I used the twitteR package for R to retrieve all the tweets with the hashtag #mlanet16 which had been sent between 13th and 18th May (there were 9,985). Next, the graphTweets package was used to turn these tweets into a data frame which only included all the Twitter accounts which had been included in a mention i.e. an @ message, and/or sent a retweet. This data frame was then converted into a graphml file, which I opened in Gephi, a free data visualisation tool. If you’re interested, the code I used was:
library(twitteR) library(igraph) library(graphTweets) setup_twitter_oauth("API key", "API secret", "access token", "access secret") tweets <- searchTwitter("#mlanet16", n=15000, lang="en", since="2016-05-13", until="2016-05-18") tw_df <- twListToDF(tweets) edges <- getEdges(data = tw_df, tweets = "text", source = "screenName", "retweetCount", "favorited", str.length = 20) nodes <- getNodes(edges) g <- graph.data.frame(edges, directed = TRUE, vertices = nodes) write.graph(g, "F:/mlagraph.graphml", format="graphml")

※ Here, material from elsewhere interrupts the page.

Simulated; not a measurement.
{"formula": "GaRhF6", "space_group": "R-3", "property": "Seebeck coefficient against doping and temperature", "of": {"carriers": "electrons"}, "method": {"name": "Boltzmann equation at a constant relaxation time, on r²SCAN's bands with spin–orbit coupling", "program": "The DFT code and BoltzTraP2 26.3.1", "known_error": "In our only tests with gaps over 1 eV in r²SCAN, on three oxides and TiCoSb, whose gaps reach 2.2 eV, it fell short of all 14 measured coefficients, typically by a third."}, "notes": ["BoltzTraP2 interpolated the bands from 144 k-points that symmetry leaves distinct, and misses further points near the edges by about 1 meV.", "Each mass is that of one parabolic band with as many electrons and the same conductivity or Seebeck coefficient.", "The values without an axis are for grains of all orientations side by side.", "While one sign of carrier conducts, the coefficient depends on how the relaxation time changes with energy, and not on its length. The second set of values has scattering in proportion to the density of states, which in doped crystals missed measurements by more, nearly always falling short, and sometimes had the wrong sign.", "Doping only moves the Fermi level in the static crystal's bands, which is crude at 10²¹ per cm³. Phonon drag and polarons are left out, and whether the crystal can be so doped or so heated isn't calculated.", "The remaining notes are on the crystal's structure and ground state.", "In our tests on compounds of Rh, Ir, Pd, Pt or Au with oxygen or a halogen, the gap in r²SCAN was typically 30 to 50% narrower than HSE06's, which may itself be too wide."], "caution": "Some of these results are doubtful; see the notes after them.", "structure": {"cell": {"a": 4.899, "c": 13.388}, "sites": [["Ga", "3a", 0, 0, 0], ["Rh", "3b", 0, 0, 0.5], ["F", "18f", 0.009, 0.3591, 0.7478]], "relaxed_in": "r²SCAN", "starting_structure": "a calculated one, made by putting other elements into a structure from the Materials Project or the Crystallography Open Database and relaxing it with the learned potential PET-OMat"}, "values": {"net_doping_per_cm3": [1e+18, 1e+19, 1e+20, 1e+21], "seebeck_coefficient_microvolt_per_K": {"300 K": [-722, -524, -327, -144], "600 K": [-799, -600, -402, -208], "900 K": [-834, -635, -437, -240]}, "seebeck_coefficient_with_scattering_by_density_of_states_microvolt_per_K": {"300 K": [-670, -472, -277, -101], "600 K": [-754, -556, -359, -168], "900 K": [-799, -601, -403, -208]}, "seebeck_coefficient_by_axis_microvolt_per_K": {"a": {"300 K": [-725, -527, -330, -147], "600 K": [-802, -603, -405, -210], "900 K": [-834, -636, -438, -240]}, "c": {"300 K": [-719, -521, -324, -141], "600 K": [-796, -597, -399, -205], "900 K": [-833, -635, -436, -239]}}, "conductivity_over_relaxation_time_1e18_per_ohm_m_s": {"300 K": [0.01, 0.1, 0.99, 9.5], "600 K": [0.0085, 0.085, 0.84, 8.1], "900 K": [0.0071, 0.071, 0.7, 6.7]}, "conductivity_over_relaxation_time_by_axis_1e18_per_ohm_m_s": {"a": {"300 K": [0.0077, 0.077, 0.77, 7.4], "600 K": [0.0067, 0.067, 0.67, 6.4], "900 K": [0.0056, 0.056, 0.56, 5.4]}, "c": {"300 K": [0.015, 0.15, 1.4, 14], "600 K": [0.012, 0.12, 1.2, 11], "900 K": [0.0099, 0.099, 0.99, 9.4]}}, "fermi_level_above_the_conduction_band_bottom_eV": {"300 K": [-0.15, -0.09, -0.03, 0.05], "600 K": [-0.36, -0.25, -0.12, 0.01], "900 K": [-0.59, -0.42, -0.24, -0.05]}, "conductivity_mass_in_electron_masses": {"300 K": [2.8, 2.8, 2.8, 3.0], "600 K": [3.3, 3.3, 3.3, 3.5], "900 K": [4.0, 4.0, 4.0, 4.2]}, "seebeck_mass_in_electron_masses": {"300 K": [5.9, 5.9, 5.9, 5.8], "600 K": [5.3, 5.3, 5.3, 5.1], "900 K": [4.6, 4.6, 4.6, 4.5]}, "highest_power_factor_over_relaxation_time_1e10_W_per_m_K2_s": {"300 K": 20, "600 K": 35, "900 K": 39}, "doping_at_that_power_factor_per_cm3": {"300 K": 9e+20, "600 K": 1e+21, "900 K": 1e+21}, "seebeck_coefficient_at_that_power_factor_microvolt_per_K": {"300 K": -152, "600 K": -208, "900 K": -240}, "gap_of_these_bands_eV": 2.22}, "ground_state": {"method": "r²SCAN", "program": "dft", "energy_above_hull_meV_per_atom": 25, "magnetic_order": "none"}, "notes_on_the_results": {"notes": ["The bands have a gap of 2.22 eV, against a gap of 2.25 eV without spin–orbit coupling.", "Within 0.3 eV of their bottom, the conduction bands have minima at the zone-boundary point k = (0, 0.5, 1) (3 valleys). Here k is in the reciprocal axes of the conventional cell. Valleys with a barrier of under 15 meV between them count as one.", "The highest power factor is sought among the dopings of 10¹⁷ to 10²¹ per cm³ that give the coefficient the carriers' own sign, and leave the Fermi level within 0.5 eV of the gap. At 600 and 900 K it is still rising at one of those limits."]}, "run_times": {"this_property": ["r²SCAN+SOC single point with band energies, 2 runs (8 atoms, 100 k-points): 8 s (bands at 94 k-points) and 10 s (bands at 74 k-points) on 16 vCPUs (Intel Xeon).", "BoltzTraP2, band interpolation and Boltzmann transport (8 atoms, 5 bands, 144 irreducible k-points): 5 s on 4 vCPUs (Intel Xeon).", "BoltzTraP2, band interpolation and search for valleys (8 atoms, 5 bands, 144 irreducible k-points): 3 s on 4 vCPUs (Intel Xeon).", "Together these used 5.3 vCPU-minutes."]}}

The raw, unfiltered data looks like this:
Each node represents an individual Twitter account (I’ve left them unlabelled in order not to identify anyone). This is a bit messy and hard to read, so I filtered the data to make the graph easier to interpret. The graph below shows the top nodes based on their “out-degree”, with the larger nodes having a larger out-degree. Out-degree is a measure of the influence of a node, i.e. how many outward ties they have to other nodes.
Another filter I applied was in-degree, which is a measure of the number of inward connections that each node has. Nodes with a high in-degree have a high prestige, as other nodes try to connect with them. The in-degree graph looks like this:
There are a range of other measures that can be used to filter the data, so I’ll have a play around a bit more. I certainly wouldn’t call myself an expert in R or social network analysis after doing this, but it has been a great introduction to what R can do.